Senate Bill 167 made its way through the State Affairs Committee of the Colorado State Senate yesterday afternoon, setting it up for a full vote. Apart from guaranteeing time to pump, the bill also requires businesses to set aside a location other than a toilet staff for mothers to express their milk.
The primary text of the bill reads as follows:
Requires employers to allow a nursing mother at least 2 separate 20-minute breaks each day, in addition to a meal break, to breastfeed or express breast milk for her child. Requires the break time to be paid only if the employer already provides its employees comparable paid break time. Also requires employers to make reasonable efforts to provide nursing mothers a private location in which to breastfeed or express breast milk. Prohibits an employer from discriminating against an employee who exercises her rights to break time and a private location to breastfeed or express breast milk.
Channel 9 news has coverage of the Colorado breastfeeding bill's progress.
"Colorado's working moms shouldn't have to choose between their responsibility for their child's health and their responsibility to their household's finances," said Carol Soeth, who testified with her 5-month-old son, Jack, on her lap.
Critics however stated that this would provide an undue burden on Colorado's businesses and that the issue is best left to negotiations between individual employers and their employees.
"Being a Mom and a Grandmother is a very honorable profession. I'm there," said Gail Lindley, who owns the Denver Bookbinding Company, a business which has set up cribs in its workspace for its employees who are working parents. "But, I don't think small businesses should be mandated to provide this. It's a wonderful thing to do, but some times, it's not the practical thing to do."
Colorado's business lobbying community testified against the measure. The Colorado Association for Commerce and Industry (CACI), which represents many of the state's largest business, believes the measure takes the wrong approach to solve a non-existent program.
To note, Colorado already has laws on the books that protect the rights of a mother to breastfeed her child in public, making them one of 31 states that do so. The new bill focuses only on the rights of breastfeeding mothers in the workplace.

★ ★ ★ ★ ★

Task to carry out:
According to the text on the Colorado breastfeeding bill, which company does Gail Lindley own?

Source information:

★ ★ ★ ★ ★

DFT results

BiInHf4 in No. 65
functional: PBEsol
heat of formation: -0.18 eV per atom

SnIrHfLi in No. 216
functional: BLYP
heat of formation: -0.68 eV per atom

TiLi2K2Se4 in No. 21
functional: HSE06
heat of formation: -1.41 eV per atom

SnCdPbSe3 in No. 156
functional: PET-OMAD-S (machine-learned potential)
heat of formation: -0.48 eV per atom

Mg2ZrTiIr2Zn2 in P-4m2
functional: SOGGA
heat of formation: -0.42 eV per atom

MoTi2C2 in No. 187
functional: HSE06
remark: doubtful: it includes the strain energy of another functional's geometry
heat of formation: -0.58 eV per atom

Ca2Zn4AlSi3 in C222
functional: PET-OMat-S (machine-learned potential)
heat of formation: -0.22 eV per atom

PtSn2VTe8 in No. 156
functional: vdW-DF2
remark: doubtful: it includes the strain energy of another functional's geometry
heat of formation: -0.05 eV per atom

IrPtW2Mo3Ti in No. 6
functional: r2SCAN
heat of formation: -0.20 eV per atom

Al4PtRu2 in No. 166
functional: MACE-MPA-0 (machine-learned potential)
heat of formation: -0.68 eV per atom

Mn2TaS6 in No. 12, spins ferromagnetic
functional: r²SCAN+D3(BJ)
heat of formation: -0.98 eV per atom

AgH4C2N3S2 in P21/c
functional: r²SCAN+D3(BJ)
heat of formation: -0.15 eV per atom

AlHf2N in No. 160
functional: RPA@r²SCAN
heat of formation: -1.06 eV per atom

★ ★ ★ ★ ★

Task response:
The Denver Bookbinding Company.